Attachment Parenting Never Ends.

“Mom, will you sing to me?” A question that I have heard now for more than 17 years as each day comes to a close. When my boys were babies, I started singing to them every night.  As they grew, it didn’t change, although no longer cradling them in my nursing arms. I began to crawl into their bed with them, lay down, spooning them, and sing.

We sing three songs:

  • The classic, “Twinkle, Twinkle Little Star”

  • A song I made up to the tune of Frere Jacques that we call “I love Ziah” (insert Luna or Tevan)

  • “Lullaby & Goodnight”

I’m not sure what made me start doing this. But I just love it so much. And don’t get me wrong there are days where I don’t feel at all like stopping what I am doing and singing. But someday, they won’t ask anymore.

Tevan my oldest, now in his senior year of high school, outgrew asking me around 10. I was not ready, and kept asking him: Are you sure you don’t want me to sing? “Yea mom, I don’t need that anymore.” Looking back, it also aligned with my becoming a single mom, and I think he was trying to be THE BIG boy in the house. But you bet, momma wanted to keep singing.

And funny enough, thinking about other things children wean from, I’ve often heard that if you allow children to outgrow things themselves, they often will be ready before you! And that when it happens like that, rather than being parent driven, you know you’ve honored them, their independence, and given them what they needed.

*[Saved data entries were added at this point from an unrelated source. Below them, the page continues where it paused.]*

First-principles data

Compound  Symmetry  System  Method  Remark  Result
Rb3Cu8S6  C2/m  r2SCAN structure, axes b < c < a  r²SCAN + Boltzmann transport with a constant relaxation time  this method missed its lab check on Hall coefficients for a constant mean free path; so anisotropic that a polycrystal's value can lie far from the mean  ordinary weak-field Hall coefficient at 295 K (negative if electron-like) (averaged over directions) -6.69 ×10⁻¹⁰ m³/C
SnNi₂Hf₂  P4/mbm  after r2SCAN structural relaxation  HSE06 + Boltzmann transport with a constant mean free path  the same calculation in r2SCAN missed its lab check; so anisotropic that a polycrystal's value can lie far from the mean  ordinary weak-field Hall coefficient at 295 K (negative if electron-like) (field along a) 1.47 ×10⁻¹⁰ m³/C; ordinary weak-field Hall coefficient at 295 K (negative if electron-like) (field along c) 20.7 ×10⁻¹⁰ m³/C; ordinary weak-field Hall coefficient at 295 K (negative if electron-like) (averaged over directions) 7.87 ×10⁻¹⁰ m³/C
monoclinic HfO2  P21/c  In on Hf's site next to interstitial H, charge 0, C1 symmetry  r2SCAN  -  bond length H-O (at the defect) 0.974 Å; distance H···O (to the nearest acceptor that the defect's H faces) 1.995 Å; net spin moment 0 μB
the transition state for diffusion of O into the Al-terminated θ-CuAl2(001) surface  -  the most weakly bound atom of an adsorbed layer of 5.5 O atoms/nm² (4 per cell), with the others left on the surface, between its most stable site up to 2.15 Å deep and that 2.15 to 4.3 Å deep  rev-vdW-DF2  -  vibrational frequency of O in the fixed host (lower of two modes across the path) 267 cm⁻¹; vibrational frequency of O in the fixed host (higher of two modes across the path) 559 cm⁻¹
decomposition of surface-bound CH₂C(CH)CH₂ to surface-bound CH₂CCH₂ and CH on silicon-terminated tetragonal WSi₂(112)  -  -  harmonic transition-state theory on r²SCAN+rVV10//rev-vdW-DF2  the same calculation in rev-vdW-DF2 missed its lab check on barriers; the surface itself rearranges; the barrier may be too low, as DFT didn't follow the whole path  log10 of the backward rate constant in s⁻¹ (300 °C, per site at unit coverages) 1.0
MgO  Fm-3m  Gd on Mg's site  r²SCAN with HSE06 band edges + a polaron self-interaction correction  such peaks were too low in GaN; this method missed its lab check on levels  emission peak if radiative (hole capture at charge 0) 4.82 eV
c-elemental silicon  -  Sb-vacancy complex, net spin moment: 1 μB for charge 0, 0 μB for charge -1, metastable defect configuration for charge 0  r2SCAN  the spin is unsure; may be a broken-symmetry spin state; it has rearranged away from the named sites  mass-weighted displacement ΔQ between the charge states (0/-1) 8.39 amu^½ Å; largest displacement of an atom between the charge states (0/-1) 0.68 Å
an N dangling bond (backed by three Ga) near the interface of Si3N4 on the polar faces of GaN  -  0.8 Å into the GaN from interface 2, the N face, (000-1), of GaN against Si3N4, total charge 0, reaction: N• + H2 → N-H + H  r²SCAN+rVV10  one path at one site in one model; the released atom ends up bonded, not free; the reactants have a lower arrangement; not checked against measurements  forward barrier 0.23 eV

1. Hg4SnSe4Te (space group R3m), on the lattice of Cd4SnSe4Te: DFT (PBEsol) (remark: doubtful) mean density of states in a window of roughly ±0.2 eV centred on EF 0.244 states/eV per atom
2. HfTaMoC3 (space group C2/c): DFT (PBE) mean density of states in a window of roughly ±0.4 eV centred on EF 0.397 states/eV per atom, ΔE vs. Imm2 order 0.585 meV per atom
3. cubic HAlO₂ (space group Pa-3, cubic): SCAN computed bandgap 6.5 eV
4. tetragonal Sr₂HfZrO₆ (space group I4/m, tetragonal): DFT (PBE) volume per atom 14 Å³/atom
5. orthorhombic Si₂GeO₆ (space group C222, orthorhombic), biaxial ε∥ = +0.75%, (001) plane: vdW-DF2 computed bandgap 4.6 eV
6. monoclinic MgZnCl₄ (space group P2/m, monoclinic), with the lattice vectors of CdZnCl₄: PBE+D3(BJ) computed bandgap 4.0 eV
7. orthorhombic In₄PAs₂Sb (space group Pmm2, orthorhombic), biaxial ε∥ = +2.4%, (001) plane: DFT (PBEsol) longest center-to-vertex distance in the In coordination polyhedron 2.825 Å, εzz (z normal to the (001) plane) -2.814 %
8. InBN2 (space group R3m): MACE-MPA-0 (machine-learned potential) lowest q = 0 optical phonon frequency ν_opt (minus sign if imaginary) 180.2 1/cm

[hybrid DFT (HSE06)] CaGa2O4 (monocalcium gallate) (Fd-3m, #227), neutral Vac_Ga, 28-atom supercell: calculated widest gap near the Fermi level = 2.654 eV, calculated gap between filled and empty levels = 0.595 eV, net spin moment of the cell = 3 μB, largest spin moment on one atom = 0.525 μB
[r2SCAN+SOC] V3W3N4 (P4mm), (110) surface, 4.1 Å film (remark: doubtful: it includes the strain energy of another functional's geometry): surface energy = 1.61 J/m²
[mBEEF] IrSr3O6 (R-3, #148) (remark: not the ground state): largest spin moment on one atom = 1.600 μB
[DFT (r2SCAN)] Ta4Hf2C5 (C2/m, #12), B_C (next to 6 Hf), site fraction 1/15: lattice constant a = 6.023 Å, lattice constant b = 3.475 Å, lattice constant c = 14.21 Å, mean distance from the doped site to its 6 nearest neighbours = 2.399 Å, change in volume per atom = 0.768 %
[DFT-PBEsol] Sn4AuRb3(100) surface (Pmmn, #59), 7.1 Å thick film: ionization potential = 3.00 eV
[rVV10] FeCl4 (iron(IV) chloride) (Cmmm, #65), neutral Vac_Fe, 40-atom supercell: mean outward shift of the defect site's first shell of neighbours = 0.221 Å, largest shift of a host atom = 0.891 Å
[SOGGA] ordered CdS0.8Se0.2 (I-4, #82) (remark: doubtful: it includes the strain energy of another functional's geometry): formation energy = -0.56 eV per atom
[DFT (r2SCAN)] Lu3Se2S2 (P-1, #2): density of states within about 0.4 eV of the Fermi level = 0.222 states/eV per atom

rearranged configuration of a-SiO2 with free surface OH after HCl adsorption at 2.8 molecules/nm², 1.45 nm² cell; r2SCAN+rVV10 (remark: a rebuilt layer, which a real surface needn't reach; one patch of a glass that a learned potential made); mean Bader charge of added Cl bonded to 1 Si -0.78 e; ⟨d(Cl–Si)⟩ for added Cl bonded to 1 Si 2.014 angstrom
crystal & symmetry & case & functional & result \\
\hline
ordered Sn$_{0.5}$Ge$_{0.5}$Te & R3m, no. 160 & temperature: 300 & r2SCAN+rVV10 & r2SCAN BTE lattice thermal conductivity along c at 300 K 0.61 W/mK \\
As$_{2}$TeSe$_{2}$ & C2/m, no. 12 & - & r2SCAN+rVV10 & net magnetization 0.00 μB/atom \\
potassium ruthenium oxide (KRuO$_{3}$) & P6$_{3}$/mmc, no. 194 & - & r2SCAN & minimum optical phonon frequency at q = 0 73 1/cm \\
Tl$_{2}$LaSbS$_{4}$ & C2, no. 5 & - & DD-RSH-CAM with spin-orbit coupling & calculated minimum direct energy gap less the fundamental gap with the dielectric-dependent range-separated hybrid DD-RSH-CAM 0.09 eV \\
Cu$_{11}$Zn$_{3}$GeS$_{15}$ & Cm, no. 8 & - & r2SCAN & volume per atom 17.9 Å³/atom \\
lithium palladium copper hydride (Li$_{3}$Pd$_{2}$CuH$_{9}$) & P$\bar{3}$m1, no. 164 & - & PBEsol with the coupling to phonons & Sommerfeld constant γ 6.21 mJ/(mol K²) \\
calcium hafnium boride (CaHf$_{3}$B$_{8}$) & P6/mmm, no. 191 & (0001) slab & r2SCAN & vacuum work function 3.10 eV \\
calcium iridium oxide (Ca$_{5}$Ir$_{3}$O$_{12}$) & P$\bar{6}$2m, no. 189 & - & r2SCAN & mass density 6.57 g/cm3; formation energy ΔE$_{cp}$ relative to the most competing phases -27 meV/atom; cohesion energy 5.45 eV per atom; total DOS at the Fermi energy 0.15 per eV per atom \\
BaSrScGaO5 & C2 & temperature: 300 & HSE06 & phonon thermal conductivity κ$_{ph}$ at 300 K in the best heat-conducting direction, calculated with HSE06 3.00 W/mK; κ$_{L}$,avg (300 K, isotopically pure, BTE, HSE06) 2.70 W/mK; τ$_{4ph}$⁻¹/τ$_{tot}$⁻¹ for heat-carrying phonons at T = 300 K (HSE06, Boltzmann equation) 6.6 %; Λ at κ$_{cum}$/κ$_{L}$ = 0.5 (HSE06 phonon BTE, 300 K) 48.3 nm; lattice thermal conductivity κ$_{a}$ at 300 K (Boltzmann transport, HSE06 hybrid functional) 2.76 W/mK; b-axis lattice thermal conductivity at 300 K (HSE06, phonon BTE) 3.00 W/mK \\
Lu$_{2}$CO & P4/mmm, no. 123 & - & r2SCAN & volume per atom 13.8 Å³/atom \\
YZr2N3 & I4/mmm & - & r2SCAN & E$_{form}$ -1.92 eV per atom \\
cesium bismuth vanadium oxide (Cs$_{2}$BiVO$_{6}$) & Pnma, no. 62 & temperature: 900, bands: hse06, carriers: electrons, doping: 19 & AMSET without the carriers' screening of phonons (r2SCAN's bands fitted to HSE06's, with spin-orbit coupling) & thermoelectric power from AMSET for 10¹⁹ electrons/cm³ at 900 K -516 μV K⁻¹; peak n-type thermoelectric power factor S²σ at 900 K from AMSET 1.8 μW/(cm K²); AMSET power factor at 900 K and optimal electron doping along the most favourable axis 5.4 μW/(cm K²); AMSET peak σS² along the most favourable axis divided by σS² along the least favourable axis at equal n-type doping and 900 K 639.0; peak dimensionless figure of merit for electron carriers at 900 K with an assumed phonon thermal conductivity κ$_{ph}$ 0.15 \\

Formula	Space group	Theory	Result
tetragonal VAu4	No. 87	r²SCAN	enthalpy of formation -0.09 eV per atom
Sc2BiP	P63/mmc	r²SCAN	bulk elastic modulus 80 GPa
rhombohedral La4Ti3O12	No. 148	r²SCAN+rVV10	shear modulus μ 82 GPa; Young's modulus E 212 GPa
hexagonal Ta2GeC	No. 194	r²SCAN	V/N 14.1 Å³/atom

Fast forward to today. Tevan is broaching his adulthood and becoming an independent man. Luna, nearly 15, is in his first year of high school and driving. And then there is my Ziah, in middle school and almost 12. I am choked up right now writing that down. How can that be? I know everyone says that…sigh. But man, when it happens to you, get ready, put your seat belt on and have some kleenexes at your disposal.

I am remarried, and in a beautiful relationship with a man that has stepped up to father my boys. And these boys as they shuffle off to bed, make sure to say, “I love you, Peter”. Tevan is still ‘all grown up’, and has not asked for singing since. Luna seems to be slowly getting there. Luna is my Mr Responsible, who has an alarm set on his phone for every homework assignment. Some nights, I don’t even know he went to bed, but you can bet it is an appropriate hour with that boy. Other nights, his boyish face steps in, and smiling he looks at me, and asks, “Mommmm, can you sing to me?”. Those words coming from this young man, with feet bigger than mine, now my own height, and his lanky body…they melt me. We’ve now graduated from lying in his bed, to now he jumps into mine, or sits on my lap….I KNOW!…and we sing.

I caress his blonde head of hair, singing, while I am in awe at his growing body that I made. He gets heavy and sinks into my body just like he did when he was little. His breathing slows, and unconsciously, his hands start fondly rubbing and hugging me. I am immediately transported to what I know is Heaven.

And then there is Ziah. This babe is my youngest, my boldest, and my most dramatic of all the boys. He rarely lets an evening go by without singing. And if he’s been at a sleepover, I’ve been out of town or I’ve been gone when he goes to bed, BOY! Do I hear about it. Here he comes…Mommmm you haven’t sung to me in forevvvvverrrrrr!!!! A smile brightens in my heart. He climbs into bed, onto the couch or wherever I might be, and we fall into each other. His pace of breathing almost immediately slows to the sleep breathing, his weight I can certainly feel, oooooooff, and his sweet face and body is right back to those precious memories of our nursing days.

Our nursing days! It is really like my breastfeeding days have been extended with our singing evenings. Without even realizing it until I am writing this right now..that is exactly what it is!!! I've extended our nursing and my attachment parenting with our singing.

Can you sing to me, mom? I never want them to stop asking. But as with Tevan, they will. Just like with everything, they need me until I’ve done my job and they don’t. Isn’t that the whole point of this parenting thing? Being able to raise children who are capable, strong, wise, independent, and know when they need to ask for help and when they don’t?

My world and my career have been surrounded with children, parenting and attachment. Turns out attachment does not end when they turn one, start pre-school or begin driving. It is a way of life. Attachment has and remains the core of my mothering. And it is never going to end. As they grow into adulthood, have their own relationships, their own children and are navigating the unknown…I’ll be there, ready to give them anything they need, and maybe they’ll let me sing to them once more.